The old approach
■ Law firms set their own hourly fee rates for corporate work, sometimes ranging as high as $700 to $1,000 per hour for senior-level attorneys.
■ Law firms determine who and how many senior- and junior-level attorneys work on cases — and how many total hours are spent on cases.
■ Legal fees are presented to clients and are rarely questioned on their billings.
■ Back-office staffs work in-house or nearby to help with research, IT,and administrative needs.
■ Larger “white-shoe” law firms dominate corporate law business.
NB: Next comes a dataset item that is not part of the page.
At the ML-r2SCAN with HSE06 band edges level, a V₂Ga₅/AlGaN₂ (0001̄) Schottky junction (remark: this method failed a lab check) shows an Ec − EF at the interface of 1.32 eV. According to ML-r2SCAN+rVV10, ordered Cs₀.₆Na₀.₄Br (Immm, orthorhombic) has a hole effective mass mp* of 3.09 mₑ. According to ML-r2SCAN with HSE06's shift, a-In₉As₄₈Se₄₃ (at.%) (remark: a learned potential made the glass; this method failed a lab check) has an estimated Tauc bandgap Eg of 1.22 eV. According to ML-r2SCAN+rVV10, amorphous As74La14Al10B2 oxide (remark: a learned potential made the glass) has a density of 4.36 g/cm3. At the ML-r2SCAN+rVV10 with HSE06 band edges level, a vacancy on the zinc sublattice (V(Zn)) in In2 O3 Te1 Zn1 (P1, triclinic) (in the growth environment that most promotes this defect) (remark: further charges may be stable) shows a defect formation energy at mid-gap of 2.55 eV. According to ML-DFT (r2SCAN), a neutral vacancy on the silicon sublattice (V(Si)) in Ge1 Si1 Te3 (P3̄1m, trigonal) (Si-rich) has an energy of formation of 1.31 eV. According to ML-r2SCAN+U, CaPb2F6 (I4/mmm) has a bulk modulus B0 of 75 GPa. According to ML-r2SCAN with HSE06 band edges, a NbPt₂/Ge (111) Schottky junction (remark: this method failed a lab check) has an Ec − EF at the interface of 0.66 eV. According to ML-DFT (r2SCAN), N2 Ta3 Zn2 (P6₃/mmc, hexagonal) has a bulk modulus B0 of 215 GPa. According to ML-hybrid DFT (HSE06), Ba on Cd's site in CdTe (F-43m) (remark: further charges may be stable) has a (0/+) donor level above the valence band of 0.01 eV. According to ML-DFT (r2SCAN), the (210) surface of Ca3MoN4 (Pbca) has a surface formation energy of 1.01 J/m². According to ML-r2SCAN+rVV10, a film of YB₂ (101̄1) (P6/mmm) on Ca₃AsN (001) (Pnma), fit 2 (remark: this method failed a lab check) has an ideal work of separation of 1.20 J/m². According to ML-DFT (r2SCAN), Ga1 Mg1 Mn1 Ni1 (F4̄3m, cubic) has a G-modulus of 46.5 GPa. At the ML-r2SCAN+U level, Cr1 O4 Rh1 Zn1 (P4₁22, tetragonal) shows a hole effective mass mp* of 5.3 mₑ. According to ML-DFT (r2SCAN), a dilute Sr solute in Ti (P6/mmm) has a heat of solution ΔH_sol from the pure element of 3.41 eV. According to ML-r2SCAN+rVV10 with HSE06 band edges, nickel incorporated on the cadmium sublattice (Ni(Cd)) in As1 Cd1 P1 Sn1 (I2₁2₁2₁, orthorhombic) (remark: further charges may be stable) has a (0/+) donor level above the valence band of 0.10 eV.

■ Lawyers, particularly partners, only rarely leave firms to take jobs
at other rival firms.
The new approach
■ Some law firms are now charging far less for corporate work, with fees for senior-level attorneys ranging from $400 to $600 per hour.
■ Fewer lower-level associate attorneys and researchers are used on cases to reduce overall costs, often at the insistence of corporate clients.
■ Fixed or capped fees are set for specific types of legal work, such as for filing patents or employment-law matters.
■ Corporate work is more often now won through competitive bidding, after corporations issue “requests for proposals.”
■ Large law firms are moving many
“back-office” positions — such as associate attorneys, paralegals, and IT personnel — to other lower-cost parts of the country. Some have even shifted some of those operations overseas, such as to India.
■ Small- and medium-size law firms are increasingly winning corporate law business from companies.